Thomas King (1730–1805) was an English actor, known also as a theatre manager and dramatist.

Born 20 August 1730, in the parish of St George's, Hanover Square, London, where his father was a tradesman, he was educated at a grammar school in Yorkshire,and then at Westminster School. Articled to a London solicitor, he was taken to a dramatic school, and in 1747, with Edward Shuter, he ran away, and joined a travelling company at Tunbridge. He then had a period acting in barns, in the course of which (June 1748) he played in a booth at Windsor, directed by Richard Yates.

King was seen by David Garrick, who, on the recommendation of Yates, engaged him for Drury Lane. His first part was the Herald in King Lear.
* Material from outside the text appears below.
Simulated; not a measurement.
{"formula": "Li3VCl6", "space_group": "C2", "property": "band gap", "method": {"name": "HSE06, without phonons or spin–orbit coupling", "program": "dft", "known_error": "In our tests on 44 magnetic insulators of 3d metals, HSE06 missed the measured gap, mostly an edge of absorption, by 0.7 eV on average, and was usually too wide."}, "notes": ["The least direct gap is taken within one spin.", "Excitations within a partly filled d shell can absorb light far below this gap.", "Coordinates of k are in the reciprocal axes of the conventional cell.", "The remaining notes are on the crystal's structure and ground state.", "r²SCAN+U can choose the wrong magnetic order, or give one to a crystal that really has none."], "caution": "The crystal's structure or ground state is in some doubt; see the notes after the results.", "values": {"band_gap_eV": 2.92, "gap_type": "indirect", "valence_top_at": "zone-boundary point k = (0, 1, 0)", "conduction_bottom_at": "Γ", "least_direct_gap_eV": 2.99, "least_direct_gap_at": "zone-boundary point k = (0, 1, 0)", "sizes_of_the_largest_moments_within_atomic_spheres_μB": {"V": 1.76}}, "structure": {"cell": {"a": 6.303, "b": 10.743, "c": 6.293, "beta": 109.5}, "sites": [["Li", "2a", 0, 0, 0], ["Li", "2a", 0, 0.3346, 0], ["Li", "2b", 0, 0.5097, 0.5], ["V", "2a", 0, 0.6697, 0], ["Cl", "4c", 0.2266, 0.5117, 0.2375], ["Cl", "4c", 0.2366, 0.8299, 0.226], ["Cl", "4c", 0.2391, 0.6649, 0.7723]], "relaxed_in": "r²SCAN+U (U = 1 eV on V)", "starting_structure": "a calculated one, made by putting other elements into a structure from the Materials Project or the Crystallography Open Database and relaxing it with the learned potential PET-OMat"}, "ground_state": {"method": "r²SCAN+U", "program": "dft", "energy_above_hull_meV_per_atom": 7, "band_gap_eV": 1.47, "magnetic_order": "ferromagnetic", "kind_of_order_is_decided_in_this_method": false}, "notes_on_the_results": {"notes": ["Both edges belong to the majority spin.", "The remaining notes are on the crystal's structure and ground state.", "The magnetic order is undecided, since the lowest states are too close to rank with confidence.", "The gap depends on the order: in r²SCAN+U and on the same k-points, another state, with opposed spins and no net moment, has a gap that is 0.18 eV wider."]}, "run_times": {"this_property": ["HSE06 single point with band energies (10 atoms, 36 k-points, bands at 3 k-points, spin-polarised): 60 s on 16 vCPUs (Intel Xeon)."]}}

On 19 October 1748, when Philip Massinger's New Way to Pay Old Debts was given for the first time at Drury Lane, he played Allworth. He was in the same season the original Murza in Samuel Johnson's Irene, and played a part in The Hen-Peck'd Captain, a farce said to be based on The Campaigners by Thomas d'Urfey.

During the summer King played opposite Hannah Pritchard at Jacob's Well Theatre in Bristol. There he impressed William Whitehead. On his return to Drury Lane King found himself announced for George Barnwell in The London Merchant, one of his Bristol roles. At the end of this season he went with Miss Cole to Dublin.

King's first appearance under Thomas Sheridan at the Smock Alley Theatre took place in September 1750, as Ranger in the Suspicious Husband. King remained there for eight years, making his reputation in comedy, with one season, beginning in September 1755, when he was the manager and principal actor at the Bath Theatre. On 23 October 1758 he appeared at the Crow Street Theatre as Trappanti in She would and she would not.